**Exercise directions**:
When the string "diffraction" is part of a line below, that line should be copied.

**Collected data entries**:
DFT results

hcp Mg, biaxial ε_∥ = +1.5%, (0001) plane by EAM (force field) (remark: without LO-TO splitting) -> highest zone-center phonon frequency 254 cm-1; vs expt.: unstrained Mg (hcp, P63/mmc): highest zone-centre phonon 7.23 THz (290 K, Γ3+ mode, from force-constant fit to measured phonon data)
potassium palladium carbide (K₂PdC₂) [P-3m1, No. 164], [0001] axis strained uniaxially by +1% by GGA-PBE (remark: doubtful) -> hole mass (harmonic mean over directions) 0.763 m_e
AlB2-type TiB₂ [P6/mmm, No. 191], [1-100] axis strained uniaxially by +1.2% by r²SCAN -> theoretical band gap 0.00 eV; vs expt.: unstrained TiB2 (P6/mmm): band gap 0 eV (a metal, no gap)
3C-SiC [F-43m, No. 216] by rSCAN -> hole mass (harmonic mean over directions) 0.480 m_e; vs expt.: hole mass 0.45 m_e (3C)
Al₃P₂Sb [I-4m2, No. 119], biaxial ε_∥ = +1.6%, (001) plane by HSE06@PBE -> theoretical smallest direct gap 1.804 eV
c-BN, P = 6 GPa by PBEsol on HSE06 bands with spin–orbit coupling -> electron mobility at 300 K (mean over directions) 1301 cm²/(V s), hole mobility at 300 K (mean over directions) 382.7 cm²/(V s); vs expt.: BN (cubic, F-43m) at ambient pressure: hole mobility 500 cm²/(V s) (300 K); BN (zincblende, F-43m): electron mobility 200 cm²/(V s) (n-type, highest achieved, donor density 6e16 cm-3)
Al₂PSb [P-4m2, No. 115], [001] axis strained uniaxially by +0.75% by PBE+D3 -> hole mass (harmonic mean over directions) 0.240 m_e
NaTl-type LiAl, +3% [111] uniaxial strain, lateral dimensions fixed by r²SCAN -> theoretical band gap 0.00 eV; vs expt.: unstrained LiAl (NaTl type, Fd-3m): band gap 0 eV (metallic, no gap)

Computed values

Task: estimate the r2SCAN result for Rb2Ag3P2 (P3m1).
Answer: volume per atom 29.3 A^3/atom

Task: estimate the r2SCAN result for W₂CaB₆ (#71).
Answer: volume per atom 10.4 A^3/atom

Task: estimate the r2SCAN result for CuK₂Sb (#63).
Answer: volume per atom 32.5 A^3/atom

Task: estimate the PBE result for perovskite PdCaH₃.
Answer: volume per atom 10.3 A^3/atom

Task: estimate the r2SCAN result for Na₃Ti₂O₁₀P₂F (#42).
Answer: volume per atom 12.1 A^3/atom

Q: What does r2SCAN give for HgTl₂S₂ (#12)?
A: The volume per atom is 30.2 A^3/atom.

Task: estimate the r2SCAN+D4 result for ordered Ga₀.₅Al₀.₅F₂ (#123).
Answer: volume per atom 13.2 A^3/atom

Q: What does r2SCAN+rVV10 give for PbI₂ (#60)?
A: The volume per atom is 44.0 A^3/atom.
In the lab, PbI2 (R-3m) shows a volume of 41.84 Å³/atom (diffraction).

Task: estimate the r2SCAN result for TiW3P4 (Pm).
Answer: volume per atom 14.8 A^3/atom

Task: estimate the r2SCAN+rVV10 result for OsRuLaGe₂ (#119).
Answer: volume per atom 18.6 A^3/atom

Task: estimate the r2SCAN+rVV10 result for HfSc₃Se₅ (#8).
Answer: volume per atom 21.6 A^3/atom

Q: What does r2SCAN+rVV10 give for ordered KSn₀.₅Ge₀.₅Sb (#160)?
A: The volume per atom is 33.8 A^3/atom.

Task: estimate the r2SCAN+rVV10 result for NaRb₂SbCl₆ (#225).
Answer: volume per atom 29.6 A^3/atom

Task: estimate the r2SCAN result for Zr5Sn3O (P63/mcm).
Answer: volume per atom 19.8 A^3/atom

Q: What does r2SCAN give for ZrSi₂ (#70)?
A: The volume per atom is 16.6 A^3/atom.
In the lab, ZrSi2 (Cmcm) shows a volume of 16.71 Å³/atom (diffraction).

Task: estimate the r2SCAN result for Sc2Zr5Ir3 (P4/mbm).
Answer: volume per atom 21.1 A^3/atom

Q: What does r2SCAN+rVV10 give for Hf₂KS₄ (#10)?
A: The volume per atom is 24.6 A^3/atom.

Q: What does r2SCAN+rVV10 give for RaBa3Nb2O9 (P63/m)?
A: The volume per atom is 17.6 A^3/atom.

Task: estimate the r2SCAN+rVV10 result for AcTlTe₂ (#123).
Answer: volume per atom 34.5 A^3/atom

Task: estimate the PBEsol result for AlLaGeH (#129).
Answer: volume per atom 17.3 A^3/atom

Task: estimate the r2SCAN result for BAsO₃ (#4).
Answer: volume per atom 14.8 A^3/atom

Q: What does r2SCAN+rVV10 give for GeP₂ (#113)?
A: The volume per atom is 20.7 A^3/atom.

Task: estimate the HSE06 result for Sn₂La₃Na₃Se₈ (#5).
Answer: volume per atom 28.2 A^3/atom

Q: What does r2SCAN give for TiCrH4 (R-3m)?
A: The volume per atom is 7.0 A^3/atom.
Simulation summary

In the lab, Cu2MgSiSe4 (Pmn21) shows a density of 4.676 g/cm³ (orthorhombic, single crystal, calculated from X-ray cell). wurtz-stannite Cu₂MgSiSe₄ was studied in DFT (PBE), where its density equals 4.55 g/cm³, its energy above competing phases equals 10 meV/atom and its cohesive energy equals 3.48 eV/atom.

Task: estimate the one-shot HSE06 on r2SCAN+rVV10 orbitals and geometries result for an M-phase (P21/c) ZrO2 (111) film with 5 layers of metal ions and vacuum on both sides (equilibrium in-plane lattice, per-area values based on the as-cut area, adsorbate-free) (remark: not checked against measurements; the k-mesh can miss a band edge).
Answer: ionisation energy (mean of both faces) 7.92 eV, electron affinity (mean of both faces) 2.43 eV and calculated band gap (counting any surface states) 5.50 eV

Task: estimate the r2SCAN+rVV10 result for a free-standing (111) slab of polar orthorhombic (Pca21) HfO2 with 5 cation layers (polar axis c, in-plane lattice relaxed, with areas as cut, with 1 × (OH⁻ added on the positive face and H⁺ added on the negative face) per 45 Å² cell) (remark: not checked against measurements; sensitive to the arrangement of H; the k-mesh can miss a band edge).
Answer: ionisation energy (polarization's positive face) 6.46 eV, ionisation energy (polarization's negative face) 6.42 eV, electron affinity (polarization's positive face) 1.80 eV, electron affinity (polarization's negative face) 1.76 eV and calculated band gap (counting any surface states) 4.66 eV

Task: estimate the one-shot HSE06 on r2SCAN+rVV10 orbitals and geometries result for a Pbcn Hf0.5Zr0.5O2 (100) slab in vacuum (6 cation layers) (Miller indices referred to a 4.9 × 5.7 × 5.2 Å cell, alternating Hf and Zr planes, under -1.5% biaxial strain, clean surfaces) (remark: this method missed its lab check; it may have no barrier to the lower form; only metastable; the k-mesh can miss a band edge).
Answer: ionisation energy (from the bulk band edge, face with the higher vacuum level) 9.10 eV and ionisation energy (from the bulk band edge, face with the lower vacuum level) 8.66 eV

**Solution**:
In the lab, PbI2 (R-3m) shows a volume of 41.84 Å³/atom (diffraction).
In the lab, ZrSi2 (Cmcm) shows a volume of 16.71 Å³/atom (diffraction).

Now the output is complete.